____ EXCERPTED TEXT

The Internet itself provides many good websites which describe the history and all technical issues of the Internet more precisely than this section which is designed for beginners to give them an idea what it means "to visit a site in the Internet".
The structure of the Internet: The Internet is a world wide network of millions of computers. Imagining it as a neat net - like the one of a spider - is nice and understandable and will be suitable enough for the beginning. Each of the knots in the spider`s web symbolize a single computer and the threads between them can be assumed to be the wires between those computers.
The very moment you read these lines your computer is (via the cable leading to your phone plug) connected with one of those knots and therefore a part of the Internet. In case you currently use a wireless Internet connection it is the same because your computer will send all traffic to a small box near to it, which is connected to the phone plug.
Clients und Servers: Each computer needs to send and to recieve data. So e.g. the text you are currently reading is something you have recieved. But before you got this information you needed to send the address of this Website to the Internet. You have done this either by entering the address manually to the address bar of your Internetbrowser or by clicking an Internet link on the previous website.
I admit that this communication is not very symmetric as you are able to get a complete Website with content you can display on your computer while I can not expect such service from you. But you can believe me I am just the same kind of computer like the one which is on front of you right now. The only difference between us two is that someone has stored some Internetpages on my harddisk and that I have a program running which makes me able to deliver the stored pages to you if you request them. You actually have requested the page "internet.php" and so I have delivered it to you. By the way: I can only deliver pages my programmer has stored here before. If you would ask me for a page like "sharks.php" I would send you an error message, because no one has stored such a page here and I am not able to invent some meaningful texts about sharks myself. As you can not be expected to guess the names of pages that are stored on my harddisk there is a link to all pages I have stored. Most of those links you can find in the menu bar at the left hand side.
On your computer a program is running right now as well - which is your Internet browser. It displays all the data you recieve from the Internet and leads all data you will enter right through to the Internet. So the only difference between your computer and me is that I have some pages with information stored on my harddisk and we are running different programs. Because my program allows me to serve data to other computers if they request them I am called a "server" or as I am accessible via the Internet an "Internetserver". The program on your computer (the Internet browser) is mainly made to request and display data thats why it is called a "client" - or if you like an "Internetclient" as you are in the Internet at the moment as well. In case you would install the programm I run on you computer as well (and prepare a bunch of webpages on your harddisk) you could be a server yourself. In case you would continue surfing with the browser you would even be able to be "client" and "server" at the same time.

________

### WORK TO BE COMPLETED
In the beginner's text on the Internet, find the paragraph that opens with "On your computer a program is running right now as well" and list every different term it places in double quotation marks, giving each term once.

____ LISTED RECORDS

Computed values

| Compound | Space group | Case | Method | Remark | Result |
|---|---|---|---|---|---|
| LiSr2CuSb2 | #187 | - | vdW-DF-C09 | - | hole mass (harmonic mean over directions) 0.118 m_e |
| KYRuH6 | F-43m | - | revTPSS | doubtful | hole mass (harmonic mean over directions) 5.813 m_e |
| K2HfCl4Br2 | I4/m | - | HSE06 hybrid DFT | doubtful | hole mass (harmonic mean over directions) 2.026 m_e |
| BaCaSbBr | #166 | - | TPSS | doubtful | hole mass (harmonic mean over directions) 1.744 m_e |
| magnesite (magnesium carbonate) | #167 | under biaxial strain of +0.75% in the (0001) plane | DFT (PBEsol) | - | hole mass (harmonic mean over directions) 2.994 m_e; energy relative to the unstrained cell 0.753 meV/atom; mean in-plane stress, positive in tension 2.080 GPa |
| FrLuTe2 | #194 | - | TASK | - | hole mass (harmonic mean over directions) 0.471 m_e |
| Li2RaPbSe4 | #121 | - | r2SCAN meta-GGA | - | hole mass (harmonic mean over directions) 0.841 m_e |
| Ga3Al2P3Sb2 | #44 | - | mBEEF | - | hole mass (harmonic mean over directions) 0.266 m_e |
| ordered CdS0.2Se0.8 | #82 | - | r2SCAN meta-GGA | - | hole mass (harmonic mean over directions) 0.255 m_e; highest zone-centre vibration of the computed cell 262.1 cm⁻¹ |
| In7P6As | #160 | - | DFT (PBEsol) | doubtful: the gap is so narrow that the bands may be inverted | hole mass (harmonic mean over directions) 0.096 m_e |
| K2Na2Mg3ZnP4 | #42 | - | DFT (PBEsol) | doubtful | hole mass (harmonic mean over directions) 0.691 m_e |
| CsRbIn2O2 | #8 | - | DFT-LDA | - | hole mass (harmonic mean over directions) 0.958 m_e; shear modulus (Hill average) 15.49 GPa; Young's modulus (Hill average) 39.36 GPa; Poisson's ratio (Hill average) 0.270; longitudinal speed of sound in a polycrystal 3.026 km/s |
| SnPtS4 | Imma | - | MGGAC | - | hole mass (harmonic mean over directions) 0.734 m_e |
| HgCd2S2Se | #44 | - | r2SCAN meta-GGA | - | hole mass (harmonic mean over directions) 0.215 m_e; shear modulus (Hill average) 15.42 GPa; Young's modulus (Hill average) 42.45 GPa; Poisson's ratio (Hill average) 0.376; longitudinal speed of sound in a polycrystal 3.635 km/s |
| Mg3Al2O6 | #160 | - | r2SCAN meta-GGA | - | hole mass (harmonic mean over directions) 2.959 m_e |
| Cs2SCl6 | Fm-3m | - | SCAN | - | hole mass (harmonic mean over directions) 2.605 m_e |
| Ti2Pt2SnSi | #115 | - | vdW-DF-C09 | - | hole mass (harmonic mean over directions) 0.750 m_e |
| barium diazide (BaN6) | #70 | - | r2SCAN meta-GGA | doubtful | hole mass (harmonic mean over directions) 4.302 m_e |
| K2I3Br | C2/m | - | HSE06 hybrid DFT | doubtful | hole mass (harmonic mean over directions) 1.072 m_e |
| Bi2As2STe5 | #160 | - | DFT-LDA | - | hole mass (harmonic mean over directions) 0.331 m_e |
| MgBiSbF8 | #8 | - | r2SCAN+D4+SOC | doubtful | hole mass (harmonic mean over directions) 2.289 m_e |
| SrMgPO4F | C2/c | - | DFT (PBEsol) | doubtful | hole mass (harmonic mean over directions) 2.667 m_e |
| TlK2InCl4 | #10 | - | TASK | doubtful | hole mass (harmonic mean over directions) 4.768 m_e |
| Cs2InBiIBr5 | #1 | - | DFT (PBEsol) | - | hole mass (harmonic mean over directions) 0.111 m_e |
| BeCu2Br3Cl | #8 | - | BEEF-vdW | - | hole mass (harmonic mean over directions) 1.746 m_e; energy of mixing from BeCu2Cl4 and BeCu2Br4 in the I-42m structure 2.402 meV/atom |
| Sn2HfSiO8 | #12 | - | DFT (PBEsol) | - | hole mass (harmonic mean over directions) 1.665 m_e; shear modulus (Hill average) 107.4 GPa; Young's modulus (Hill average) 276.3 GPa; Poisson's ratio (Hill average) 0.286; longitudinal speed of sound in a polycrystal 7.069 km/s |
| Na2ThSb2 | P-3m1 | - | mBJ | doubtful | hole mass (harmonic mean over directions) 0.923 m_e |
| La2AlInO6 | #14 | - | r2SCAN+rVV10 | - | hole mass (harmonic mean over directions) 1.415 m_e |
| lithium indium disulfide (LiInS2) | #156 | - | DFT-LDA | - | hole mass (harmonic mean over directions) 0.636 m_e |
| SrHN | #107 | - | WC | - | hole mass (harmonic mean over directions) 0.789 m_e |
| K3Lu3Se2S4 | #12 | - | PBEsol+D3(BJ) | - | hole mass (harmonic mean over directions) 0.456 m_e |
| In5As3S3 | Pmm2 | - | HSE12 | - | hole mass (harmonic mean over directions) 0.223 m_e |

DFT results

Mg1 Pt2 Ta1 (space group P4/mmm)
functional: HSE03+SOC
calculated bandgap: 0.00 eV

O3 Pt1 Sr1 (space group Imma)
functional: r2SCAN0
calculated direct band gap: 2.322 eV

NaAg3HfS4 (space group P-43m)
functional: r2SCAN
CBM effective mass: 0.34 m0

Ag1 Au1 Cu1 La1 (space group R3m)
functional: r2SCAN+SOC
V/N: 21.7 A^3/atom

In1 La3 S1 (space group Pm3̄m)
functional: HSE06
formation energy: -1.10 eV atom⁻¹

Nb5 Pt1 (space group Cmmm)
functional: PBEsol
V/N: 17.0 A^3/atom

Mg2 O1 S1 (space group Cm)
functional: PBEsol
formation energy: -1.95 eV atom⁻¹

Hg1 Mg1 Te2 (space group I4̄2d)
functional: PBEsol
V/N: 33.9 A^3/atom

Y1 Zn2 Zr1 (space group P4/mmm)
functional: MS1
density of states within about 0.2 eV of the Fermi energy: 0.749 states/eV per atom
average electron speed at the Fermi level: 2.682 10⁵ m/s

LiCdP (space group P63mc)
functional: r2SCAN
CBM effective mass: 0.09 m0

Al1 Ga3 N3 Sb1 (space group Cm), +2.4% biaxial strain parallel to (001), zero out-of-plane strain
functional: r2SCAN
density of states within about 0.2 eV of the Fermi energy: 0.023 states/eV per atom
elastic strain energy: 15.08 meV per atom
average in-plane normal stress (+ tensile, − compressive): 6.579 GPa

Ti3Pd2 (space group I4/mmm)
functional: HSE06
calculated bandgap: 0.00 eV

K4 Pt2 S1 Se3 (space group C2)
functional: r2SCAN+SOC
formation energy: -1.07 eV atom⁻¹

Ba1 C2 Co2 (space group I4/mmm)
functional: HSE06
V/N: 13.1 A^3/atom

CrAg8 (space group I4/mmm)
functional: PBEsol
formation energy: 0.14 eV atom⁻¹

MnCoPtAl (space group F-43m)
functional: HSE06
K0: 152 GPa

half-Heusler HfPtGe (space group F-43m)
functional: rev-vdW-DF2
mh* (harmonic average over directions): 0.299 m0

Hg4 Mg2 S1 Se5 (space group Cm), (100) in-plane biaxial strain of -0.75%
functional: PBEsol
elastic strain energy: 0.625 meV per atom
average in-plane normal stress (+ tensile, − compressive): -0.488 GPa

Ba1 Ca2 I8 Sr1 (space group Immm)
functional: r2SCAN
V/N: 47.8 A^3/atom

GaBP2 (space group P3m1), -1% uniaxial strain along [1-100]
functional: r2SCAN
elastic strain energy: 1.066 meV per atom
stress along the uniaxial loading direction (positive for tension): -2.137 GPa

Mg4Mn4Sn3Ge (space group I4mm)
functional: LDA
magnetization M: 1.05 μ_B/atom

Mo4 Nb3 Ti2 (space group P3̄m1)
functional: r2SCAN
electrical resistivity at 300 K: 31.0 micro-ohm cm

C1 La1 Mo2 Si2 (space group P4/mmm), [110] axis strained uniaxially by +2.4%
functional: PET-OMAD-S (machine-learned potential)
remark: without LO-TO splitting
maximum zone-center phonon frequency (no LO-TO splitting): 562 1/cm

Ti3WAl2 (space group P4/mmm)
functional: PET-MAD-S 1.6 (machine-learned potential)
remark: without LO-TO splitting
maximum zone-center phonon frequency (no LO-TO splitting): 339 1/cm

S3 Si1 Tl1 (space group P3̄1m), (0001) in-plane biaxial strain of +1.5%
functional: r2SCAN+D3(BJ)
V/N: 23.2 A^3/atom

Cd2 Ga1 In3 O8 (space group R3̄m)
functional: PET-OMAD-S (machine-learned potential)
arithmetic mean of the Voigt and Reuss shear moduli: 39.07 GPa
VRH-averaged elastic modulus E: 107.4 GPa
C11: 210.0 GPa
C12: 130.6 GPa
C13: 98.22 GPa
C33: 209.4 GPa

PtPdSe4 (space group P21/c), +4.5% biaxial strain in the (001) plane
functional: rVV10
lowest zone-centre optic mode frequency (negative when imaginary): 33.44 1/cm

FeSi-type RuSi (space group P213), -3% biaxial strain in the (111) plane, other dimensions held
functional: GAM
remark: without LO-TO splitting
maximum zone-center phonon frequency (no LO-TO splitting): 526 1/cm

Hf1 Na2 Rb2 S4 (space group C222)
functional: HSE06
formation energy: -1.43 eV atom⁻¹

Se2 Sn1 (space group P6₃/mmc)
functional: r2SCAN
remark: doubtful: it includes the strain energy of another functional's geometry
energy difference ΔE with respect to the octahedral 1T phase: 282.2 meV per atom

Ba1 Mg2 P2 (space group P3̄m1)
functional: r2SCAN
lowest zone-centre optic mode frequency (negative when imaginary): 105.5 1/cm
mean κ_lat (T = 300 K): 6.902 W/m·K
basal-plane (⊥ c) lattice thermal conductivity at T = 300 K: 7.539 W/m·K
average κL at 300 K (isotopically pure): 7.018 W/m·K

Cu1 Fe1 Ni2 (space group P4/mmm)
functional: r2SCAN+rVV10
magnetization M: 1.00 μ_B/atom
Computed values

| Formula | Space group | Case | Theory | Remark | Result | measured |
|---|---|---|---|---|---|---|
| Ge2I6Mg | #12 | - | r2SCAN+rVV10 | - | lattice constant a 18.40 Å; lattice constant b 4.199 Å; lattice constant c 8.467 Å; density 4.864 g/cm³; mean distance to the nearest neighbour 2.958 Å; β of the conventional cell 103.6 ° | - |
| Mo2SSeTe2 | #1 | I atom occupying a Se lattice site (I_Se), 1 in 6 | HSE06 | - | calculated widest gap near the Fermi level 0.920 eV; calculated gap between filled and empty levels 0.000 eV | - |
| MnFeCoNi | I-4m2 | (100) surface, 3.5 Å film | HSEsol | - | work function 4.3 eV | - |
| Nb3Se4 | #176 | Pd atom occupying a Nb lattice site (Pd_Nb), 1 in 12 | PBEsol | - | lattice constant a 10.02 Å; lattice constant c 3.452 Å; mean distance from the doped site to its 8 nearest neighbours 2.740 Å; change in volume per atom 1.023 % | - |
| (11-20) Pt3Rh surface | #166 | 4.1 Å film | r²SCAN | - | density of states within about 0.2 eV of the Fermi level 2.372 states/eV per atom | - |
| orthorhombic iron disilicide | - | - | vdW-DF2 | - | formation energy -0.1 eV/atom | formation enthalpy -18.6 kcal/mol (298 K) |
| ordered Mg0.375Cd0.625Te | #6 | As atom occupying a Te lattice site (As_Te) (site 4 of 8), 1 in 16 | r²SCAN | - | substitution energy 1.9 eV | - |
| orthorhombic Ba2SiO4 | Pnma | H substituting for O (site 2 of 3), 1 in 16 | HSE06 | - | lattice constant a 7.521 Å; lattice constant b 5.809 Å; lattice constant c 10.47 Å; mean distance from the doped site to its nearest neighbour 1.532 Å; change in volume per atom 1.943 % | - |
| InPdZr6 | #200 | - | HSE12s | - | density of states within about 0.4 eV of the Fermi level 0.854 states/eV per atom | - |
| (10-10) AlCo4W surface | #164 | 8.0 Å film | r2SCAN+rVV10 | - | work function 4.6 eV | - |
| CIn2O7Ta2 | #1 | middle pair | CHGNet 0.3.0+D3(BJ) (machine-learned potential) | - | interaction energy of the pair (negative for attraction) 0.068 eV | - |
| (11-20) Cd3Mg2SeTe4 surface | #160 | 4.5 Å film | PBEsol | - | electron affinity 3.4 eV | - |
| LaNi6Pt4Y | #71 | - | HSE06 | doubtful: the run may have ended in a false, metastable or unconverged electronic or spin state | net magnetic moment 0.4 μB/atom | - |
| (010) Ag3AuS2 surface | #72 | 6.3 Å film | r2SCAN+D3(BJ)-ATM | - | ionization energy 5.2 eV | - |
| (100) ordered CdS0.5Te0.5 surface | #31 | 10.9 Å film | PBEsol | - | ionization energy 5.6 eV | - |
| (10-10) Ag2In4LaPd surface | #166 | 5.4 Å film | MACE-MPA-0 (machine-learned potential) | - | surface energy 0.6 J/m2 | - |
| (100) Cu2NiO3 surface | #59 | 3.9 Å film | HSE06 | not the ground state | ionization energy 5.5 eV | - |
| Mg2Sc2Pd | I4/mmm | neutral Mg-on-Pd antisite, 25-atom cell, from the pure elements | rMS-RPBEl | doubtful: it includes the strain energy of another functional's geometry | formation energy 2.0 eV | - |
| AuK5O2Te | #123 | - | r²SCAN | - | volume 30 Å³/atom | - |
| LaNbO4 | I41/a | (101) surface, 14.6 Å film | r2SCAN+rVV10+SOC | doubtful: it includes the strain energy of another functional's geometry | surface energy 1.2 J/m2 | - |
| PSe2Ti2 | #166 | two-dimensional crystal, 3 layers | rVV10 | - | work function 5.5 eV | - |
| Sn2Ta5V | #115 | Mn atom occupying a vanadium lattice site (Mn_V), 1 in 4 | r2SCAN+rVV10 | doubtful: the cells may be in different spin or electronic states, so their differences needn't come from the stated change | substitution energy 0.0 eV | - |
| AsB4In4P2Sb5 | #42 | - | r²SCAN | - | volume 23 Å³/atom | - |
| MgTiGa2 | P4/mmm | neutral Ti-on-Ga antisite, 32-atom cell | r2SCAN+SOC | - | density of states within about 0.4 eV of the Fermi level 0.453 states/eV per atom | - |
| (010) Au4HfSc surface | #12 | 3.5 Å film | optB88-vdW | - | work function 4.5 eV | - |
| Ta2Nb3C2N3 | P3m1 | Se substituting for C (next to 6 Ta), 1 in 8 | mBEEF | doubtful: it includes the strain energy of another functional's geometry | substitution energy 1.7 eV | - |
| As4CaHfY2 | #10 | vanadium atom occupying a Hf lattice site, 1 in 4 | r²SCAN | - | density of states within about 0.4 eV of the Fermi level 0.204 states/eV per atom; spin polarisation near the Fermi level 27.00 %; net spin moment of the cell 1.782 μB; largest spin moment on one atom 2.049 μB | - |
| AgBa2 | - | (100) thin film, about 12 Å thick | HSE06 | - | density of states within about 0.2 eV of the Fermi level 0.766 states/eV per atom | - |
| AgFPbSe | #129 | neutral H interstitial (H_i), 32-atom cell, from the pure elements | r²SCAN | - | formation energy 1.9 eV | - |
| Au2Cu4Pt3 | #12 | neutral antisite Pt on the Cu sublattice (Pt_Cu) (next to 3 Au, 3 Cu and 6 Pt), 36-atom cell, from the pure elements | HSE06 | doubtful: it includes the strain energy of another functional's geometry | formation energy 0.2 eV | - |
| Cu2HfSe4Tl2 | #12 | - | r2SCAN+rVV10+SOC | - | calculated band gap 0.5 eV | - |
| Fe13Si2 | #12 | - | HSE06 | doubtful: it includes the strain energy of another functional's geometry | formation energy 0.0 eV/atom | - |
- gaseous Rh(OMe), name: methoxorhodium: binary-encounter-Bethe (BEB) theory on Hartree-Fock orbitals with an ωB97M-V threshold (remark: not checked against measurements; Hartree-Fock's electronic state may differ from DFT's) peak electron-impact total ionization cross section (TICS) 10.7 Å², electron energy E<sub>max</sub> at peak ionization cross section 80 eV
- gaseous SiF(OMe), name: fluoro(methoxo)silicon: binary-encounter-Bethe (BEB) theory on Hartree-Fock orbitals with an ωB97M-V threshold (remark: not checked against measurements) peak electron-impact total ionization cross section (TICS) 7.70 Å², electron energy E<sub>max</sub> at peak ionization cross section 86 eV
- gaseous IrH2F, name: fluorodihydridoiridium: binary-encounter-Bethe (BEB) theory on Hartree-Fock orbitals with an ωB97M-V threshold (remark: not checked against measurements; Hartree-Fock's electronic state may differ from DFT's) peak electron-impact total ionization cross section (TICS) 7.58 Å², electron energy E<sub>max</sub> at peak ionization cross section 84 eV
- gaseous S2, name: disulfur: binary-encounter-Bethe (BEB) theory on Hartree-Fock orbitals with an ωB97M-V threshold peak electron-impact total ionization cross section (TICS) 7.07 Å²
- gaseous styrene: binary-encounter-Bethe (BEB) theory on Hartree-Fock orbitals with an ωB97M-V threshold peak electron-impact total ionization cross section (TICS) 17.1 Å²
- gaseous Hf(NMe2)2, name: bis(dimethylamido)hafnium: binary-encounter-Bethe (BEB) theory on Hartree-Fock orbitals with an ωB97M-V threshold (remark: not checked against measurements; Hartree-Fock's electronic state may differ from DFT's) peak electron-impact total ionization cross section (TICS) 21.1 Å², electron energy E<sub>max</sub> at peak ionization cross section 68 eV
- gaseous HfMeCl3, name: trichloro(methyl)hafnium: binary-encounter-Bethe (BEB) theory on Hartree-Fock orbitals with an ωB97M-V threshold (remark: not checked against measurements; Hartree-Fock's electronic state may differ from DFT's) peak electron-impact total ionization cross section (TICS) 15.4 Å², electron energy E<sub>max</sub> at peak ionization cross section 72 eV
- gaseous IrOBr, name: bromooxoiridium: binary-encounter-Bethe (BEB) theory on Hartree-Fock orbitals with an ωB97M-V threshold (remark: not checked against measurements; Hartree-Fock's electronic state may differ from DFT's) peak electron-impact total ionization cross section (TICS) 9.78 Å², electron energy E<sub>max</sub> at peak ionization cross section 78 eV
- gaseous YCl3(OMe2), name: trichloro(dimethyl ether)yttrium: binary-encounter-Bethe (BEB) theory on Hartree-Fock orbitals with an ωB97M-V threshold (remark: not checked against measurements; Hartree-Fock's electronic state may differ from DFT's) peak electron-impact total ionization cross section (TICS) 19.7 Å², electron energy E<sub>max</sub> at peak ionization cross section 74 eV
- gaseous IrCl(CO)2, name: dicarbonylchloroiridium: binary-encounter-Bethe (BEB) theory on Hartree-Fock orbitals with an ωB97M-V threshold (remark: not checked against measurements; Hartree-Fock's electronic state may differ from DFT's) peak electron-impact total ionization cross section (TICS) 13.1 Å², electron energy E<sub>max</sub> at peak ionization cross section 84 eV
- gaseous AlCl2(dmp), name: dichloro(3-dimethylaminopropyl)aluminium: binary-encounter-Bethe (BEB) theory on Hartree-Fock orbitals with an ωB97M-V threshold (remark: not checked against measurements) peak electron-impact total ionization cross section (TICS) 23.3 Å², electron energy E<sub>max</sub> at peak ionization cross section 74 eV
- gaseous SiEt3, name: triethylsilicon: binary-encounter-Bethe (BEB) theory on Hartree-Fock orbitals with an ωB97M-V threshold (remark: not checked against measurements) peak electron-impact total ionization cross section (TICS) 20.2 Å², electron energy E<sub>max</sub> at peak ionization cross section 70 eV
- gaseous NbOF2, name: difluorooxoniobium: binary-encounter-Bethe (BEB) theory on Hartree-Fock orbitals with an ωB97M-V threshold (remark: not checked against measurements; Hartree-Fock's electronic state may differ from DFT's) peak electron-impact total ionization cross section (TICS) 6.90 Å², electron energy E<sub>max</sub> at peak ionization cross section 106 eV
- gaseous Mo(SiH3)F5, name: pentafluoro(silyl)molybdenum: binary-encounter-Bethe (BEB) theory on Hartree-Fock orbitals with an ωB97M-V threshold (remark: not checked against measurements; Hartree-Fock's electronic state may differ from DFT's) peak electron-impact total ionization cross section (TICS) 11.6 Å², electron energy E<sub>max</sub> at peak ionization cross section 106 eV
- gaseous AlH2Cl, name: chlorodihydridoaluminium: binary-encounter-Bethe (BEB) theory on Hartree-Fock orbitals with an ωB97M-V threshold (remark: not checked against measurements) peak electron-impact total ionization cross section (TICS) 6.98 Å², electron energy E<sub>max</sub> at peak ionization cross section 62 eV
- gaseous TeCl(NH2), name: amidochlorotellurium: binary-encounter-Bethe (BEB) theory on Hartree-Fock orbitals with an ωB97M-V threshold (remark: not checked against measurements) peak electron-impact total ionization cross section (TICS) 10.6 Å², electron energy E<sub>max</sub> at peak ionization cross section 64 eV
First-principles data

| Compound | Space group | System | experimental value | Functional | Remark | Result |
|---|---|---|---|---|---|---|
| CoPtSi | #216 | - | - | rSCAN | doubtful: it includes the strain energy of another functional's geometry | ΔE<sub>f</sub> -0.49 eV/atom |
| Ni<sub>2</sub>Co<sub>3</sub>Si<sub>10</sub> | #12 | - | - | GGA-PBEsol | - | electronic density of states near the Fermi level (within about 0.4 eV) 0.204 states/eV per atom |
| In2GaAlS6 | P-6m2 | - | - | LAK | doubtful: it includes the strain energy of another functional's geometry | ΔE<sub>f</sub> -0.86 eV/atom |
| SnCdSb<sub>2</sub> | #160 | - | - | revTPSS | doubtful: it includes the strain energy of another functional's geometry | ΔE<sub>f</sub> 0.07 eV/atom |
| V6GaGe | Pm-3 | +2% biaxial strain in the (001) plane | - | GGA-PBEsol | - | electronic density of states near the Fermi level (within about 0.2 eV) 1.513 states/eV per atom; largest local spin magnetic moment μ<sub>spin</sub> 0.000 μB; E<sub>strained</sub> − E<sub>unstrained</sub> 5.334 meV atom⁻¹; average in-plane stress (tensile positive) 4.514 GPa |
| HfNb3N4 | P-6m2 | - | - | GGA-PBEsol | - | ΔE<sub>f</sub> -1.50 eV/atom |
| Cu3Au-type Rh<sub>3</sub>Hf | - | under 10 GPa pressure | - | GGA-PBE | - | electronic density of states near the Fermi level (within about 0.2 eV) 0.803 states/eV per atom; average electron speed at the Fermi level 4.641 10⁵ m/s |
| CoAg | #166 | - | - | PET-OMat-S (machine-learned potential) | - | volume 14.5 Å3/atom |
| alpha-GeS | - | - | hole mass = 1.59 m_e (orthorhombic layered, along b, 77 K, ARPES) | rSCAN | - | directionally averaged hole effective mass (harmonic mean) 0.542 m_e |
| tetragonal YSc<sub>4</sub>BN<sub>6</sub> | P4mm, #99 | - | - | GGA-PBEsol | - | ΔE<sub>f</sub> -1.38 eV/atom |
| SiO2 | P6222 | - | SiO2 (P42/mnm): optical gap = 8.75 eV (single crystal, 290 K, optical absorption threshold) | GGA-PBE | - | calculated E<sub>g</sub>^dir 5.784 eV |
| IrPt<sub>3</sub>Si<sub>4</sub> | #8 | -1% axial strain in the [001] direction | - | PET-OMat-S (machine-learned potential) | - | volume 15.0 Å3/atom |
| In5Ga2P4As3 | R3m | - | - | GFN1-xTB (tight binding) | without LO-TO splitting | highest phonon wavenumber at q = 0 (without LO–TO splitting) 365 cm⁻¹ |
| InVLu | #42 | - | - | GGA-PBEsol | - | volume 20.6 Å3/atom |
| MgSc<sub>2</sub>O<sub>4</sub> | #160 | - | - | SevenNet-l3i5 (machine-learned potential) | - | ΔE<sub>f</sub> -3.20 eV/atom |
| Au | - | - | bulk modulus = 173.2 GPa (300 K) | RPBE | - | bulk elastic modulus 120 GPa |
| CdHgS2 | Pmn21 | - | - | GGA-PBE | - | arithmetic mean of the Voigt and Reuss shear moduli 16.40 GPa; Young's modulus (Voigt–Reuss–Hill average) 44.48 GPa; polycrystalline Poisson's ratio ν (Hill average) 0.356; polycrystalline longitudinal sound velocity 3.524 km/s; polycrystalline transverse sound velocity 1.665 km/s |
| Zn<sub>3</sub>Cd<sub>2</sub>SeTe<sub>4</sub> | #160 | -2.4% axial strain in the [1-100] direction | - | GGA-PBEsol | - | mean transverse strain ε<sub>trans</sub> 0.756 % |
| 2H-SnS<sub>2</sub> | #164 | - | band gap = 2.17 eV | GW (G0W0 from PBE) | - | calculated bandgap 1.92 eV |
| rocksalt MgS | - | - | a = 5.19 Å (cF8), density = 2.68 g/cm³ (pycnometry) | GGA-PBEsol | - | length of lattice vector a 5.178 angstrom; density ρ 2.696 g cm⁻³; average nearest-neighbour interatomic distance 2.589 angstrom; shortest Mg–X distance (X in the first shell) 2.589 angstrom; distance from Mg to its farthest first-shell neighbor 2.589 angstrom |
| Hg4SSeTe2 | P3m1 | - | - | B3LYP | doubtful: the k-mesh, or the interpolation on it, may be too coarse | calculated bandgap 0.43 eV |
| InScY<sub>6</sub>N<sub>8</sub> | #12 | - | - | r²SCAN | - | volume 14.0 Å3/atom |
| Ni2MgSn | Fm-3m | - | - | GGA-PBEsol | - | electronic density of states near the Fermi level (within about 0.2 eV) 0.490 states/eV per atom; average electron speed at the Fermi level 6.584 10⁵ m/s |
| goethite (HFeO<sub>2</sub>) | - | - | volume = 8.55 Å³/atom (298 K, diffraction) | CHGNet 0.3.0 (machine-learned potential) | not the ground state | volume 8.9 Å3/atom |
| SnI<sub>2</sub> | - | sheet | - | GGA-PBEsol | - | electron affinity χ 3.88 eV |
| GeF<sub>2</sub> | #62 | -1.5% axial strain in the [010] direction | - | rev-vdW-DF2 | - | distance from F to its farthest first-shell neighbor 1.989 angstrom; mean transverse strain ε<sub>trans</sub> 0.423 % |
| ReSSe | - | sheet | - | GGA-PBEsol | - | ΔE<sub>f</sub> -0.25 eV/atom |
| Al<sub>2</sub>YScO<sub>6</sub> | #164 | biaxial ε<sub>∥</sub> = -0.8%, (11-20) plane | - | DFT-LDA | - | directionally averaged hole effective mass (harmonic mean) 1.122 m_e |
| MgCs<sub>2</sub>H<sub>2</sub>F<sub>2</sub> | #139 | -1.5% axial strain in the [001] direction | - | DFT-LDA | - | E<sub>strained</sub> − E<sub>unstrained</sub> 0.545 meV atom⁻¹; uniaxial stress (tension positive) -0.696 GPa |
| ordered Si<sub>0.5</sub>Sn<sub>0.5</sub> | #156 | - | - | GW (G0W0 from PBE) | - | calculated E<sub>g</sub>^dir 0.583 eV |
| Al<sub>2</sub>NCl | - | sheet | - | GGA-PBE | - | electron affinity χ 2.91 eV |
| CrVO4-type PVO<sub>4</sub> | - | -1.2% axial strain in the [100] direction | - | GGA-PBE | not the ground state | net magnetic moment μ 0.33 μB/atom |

________

### EXERCISE SOLUTION
- server
- Internetserver
- client
- Internetclient